The new rules are admittedly attempting to be seen as tackling this, but still the provision for MPs is far more generous than ordinary people would encounter.
Lunches
Most of us do not have our lunches subsidised by our workplace – that comes out of our own pockets.  The same should apply to MPs.
Beer
MPs also have cheap beer provided to them, subsidised by the public purse.  And yet they cheerfully discuss minimum alcohol pricing for their constituents.
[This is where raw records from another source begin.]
At the r2SCAN+rVV10 level, the 180° wall between polar domains on the (11-20) plane of wurtzite CuI (armchair polarity-inversion boundary at +3% biaxial strain across the c axis) shows a mean bond distance around Cu atoms in the domain interior of 2.623 angstrom, a Cu mean bond length (domain wall) of 2.643 angstrom and a mean bond length l_av of Cu at the top of the barrier to domain-wall motion of 2.624 angstrom.
According to r2SCAN+rVV10, the 180° wall between polar domains on the (31-40) plane of wurtzite CuBr (kinked IDB*, kink spacing 3½ cells, migrating by kink motion) has a mean bond distance around Cu atoms in the domain interior of 2.432 angstrom, a Cu mean bond length (domain wall) of 2.458 angstrom and a mean bond length l_av of Cu at the top of the barrier to domain-wall motion of 2.466 angstrom.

Simulation summary

Ga3PAsSb (P1), neutral Cu interstitial, 24-atom cell, from the pure elements / DFT-HSE06 (remark: doubtful) / defect formation enthalpy ΔH<sub>f</sub> 1.9 eV
Cd<sub>2</sub>BeO<sub>3</sub> (Cmc2<sub>1</sub>), mercury dopant on a cadmium site, 1 out of 16 / DFT-HSE06 / a 10.06 angstrom / lattice constant b 5.761 angstrom / c-axis lattice parameter 5.006 angstrom / average of the 4 shortest interatomic distances from the doping site 2.270 angstrom / relative change in mean atomic volume 0.279 %
magnesium orthosilicate (Fddd), (0 1 0) surface plane, 9.3 Å thick / optB88-vdW / IP 7.6 eV
RuMn<sub>4</sub>W (F-43m), hafnium dopant on a tungsten site, 1 out of 4 / DFT-r2SCAN / a 6.604 angstrom / average of the 16 shortest interatomic distances from the doping site 2.813 angstrom / relative change in mean atomic volume 1.572 %
Mn<sub>3</sub>CrV<sub>4</sub> (P4/mmm), niobium dopant on a chromium site, 1 out of 4 / r²SCAN+rVV10 (remark: doubtful: the average over energy may be far from the value at the Fermi level itself, and can even change the other way) / density of states within about 0.4 eV of the Fermi energy 0.533 states/eV per atom
TaSr<sub>2</sub>O<sub>4</sub> (I4/mmm), neutral missing oxygen atom (next to 2 Ta), 35-site supercell / DFT-r2SCAN / density of states within about 0.4 eV of the Fermi energy 0.234 states/eV per atom
ordered Ge<sub>0.125</sub>Si<sub>0.875</sub> (R-3m), nitrogen dopant on a germanium site, +0.8% (0001) biaxial strain ({111} of the parent cubic lattice), 1 out of 4 replaced / HSE12 / density of states within about 0.4 eV of the Fermi energy 0.329 states/eV per atom
Al<sub>2</sub>Ga<sub>8</sub>Zn (P4/mmm), neutral missing gallium atom (site 2 of 3), 33-site supercell / r²SCAN+SOC / density of states within about 0.4 eV of the Fermi energy 0.363 states/eV per atom
Zn<sub>2</sub>Mg<sub>2</sub>CsAs<sub>3</sub> (P-4m2) / r²SCAN+D3(BJ)-ATM / calculated max. energy gap near E<sub>F</sub> 1.339 eV / calculated highest occupied to lowest unoccupied eigenvalue gap 1.339 eV
PtMo<sub>4</sub>Ta<sub>5</sub> (P4/mmm), (1 1 0) surface plane, 6.8 Å thick / DFT-r2SCAN (remark: doubtful) / density of states within about 0.2 eV of the Fermi energy 0.855 states/eV per atom
AlAg<sub>6</sub> (R-3) / r²SCAN-L (remark: doubtful: it includes the strain energy of another functional's geometry) / formation energy 0.0 eV atom⁻¹
AlGaBaTe<sub>4</sub>, slab cut parallel to the (100) plane, approximately 8 Å thick, indexed in the ordered unit cell, with S on the outermost Te sites / DFT (LDA) / electron affinity χ 3.6 eV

They should pay the same prices as the rest of us for alcohol, food, or anything else.
The Average Wage
MPs are out of touch.  A good way to focus their minds on keeping in touch, it is sometimes argued, would be to award them the national average wage.  Self-serving as they demonstrably are, this would ensure that they strove to raise the average wage.
Average versus Mode
There is, of course, a problem with this, since “average” needs to be clearly defined.  Were I in a room with a bunch of people on the national minimum wage and Bill Gates walked into the room, the average income in the room would jump dramatically without the wages of anyone else being affected.
It therefore follows that MPs could raise the average simply by further enriching multi-millionaires, as they do now.
For that reason, it is sometimes said that the mode wage - that is, the wage most frequently paid - would be a better benchmark.  I have done some looking into this, and can’t find any statistics kept on the most frequently paid wage.  My working assumption is that it is the national minimum wage.  (Should anyone have any information on this, I’d be happy to see it, and make it known on this blog).
A lot of people doing hard, unpleasant and important work are paid the minimum wage.  Since they set the minimum wage, I’d welcome a justification by MPs of why those people deserve the minimum wage and they do not.  As with all matters regarding authority, the burden of proof lies with them.  They must demonstrate, with powerful argument, that it is fine to pay some people the minimum wage, but that they deserve more.  I’d like to see that justification made, and not just to the satisfaction of the media elite.  I think a lot of us would.
Second Jobs
MPs should not have second jobs.
There are two issues here.  Many employers would feel that a full-time employee cannot devote their full energy to the post if they have another job. It is a condition of many people’s terms of employment that they do not take second jobs. 
More importantly, though, is that MPs often have business interests that conflict with their stated task of representing their constituencies.  If, for example, you are an MP and have business interests which would profit from the NHS being dismantled, then it can be legitimately asked  in whose interests they are actually taking their decisions.
This leads us again to the question of representation.  
Representation
It is sometimes said that if such conditions as discussed above were placed upon
MPs, then only millionaires could afford to be MPs.  This is an interesting argument.  I earn far below the national average wage, and nobody subsidises my beer, and yet I do my job without being a millionaire.  Millions are in the same positions.  It rings rather hollow to them to hear that only a millionaire could possibly afford to live their lives.
Representative democracy must answer the central problem of whose interests it serves: who exactly is represented, how are they represented, and how is that ensured?
Over a century ago, the cry was to increase the working class presence in Westminster.  Well, that was tried, but they very quickly went native.  No matter their good intentions, they were faced with an institutional artifice telling them “Oh, but that simply can’t be done”, and they found they were overruled and eventually co-opted.  It’s the same today. There are all sorts of reasons that things “simply can’t be done”.  Well, now they are being called on that assertion.
What the public outcry over expenses amounts to is a challenge to representative democracy to answer that central question: whose interests does it serve?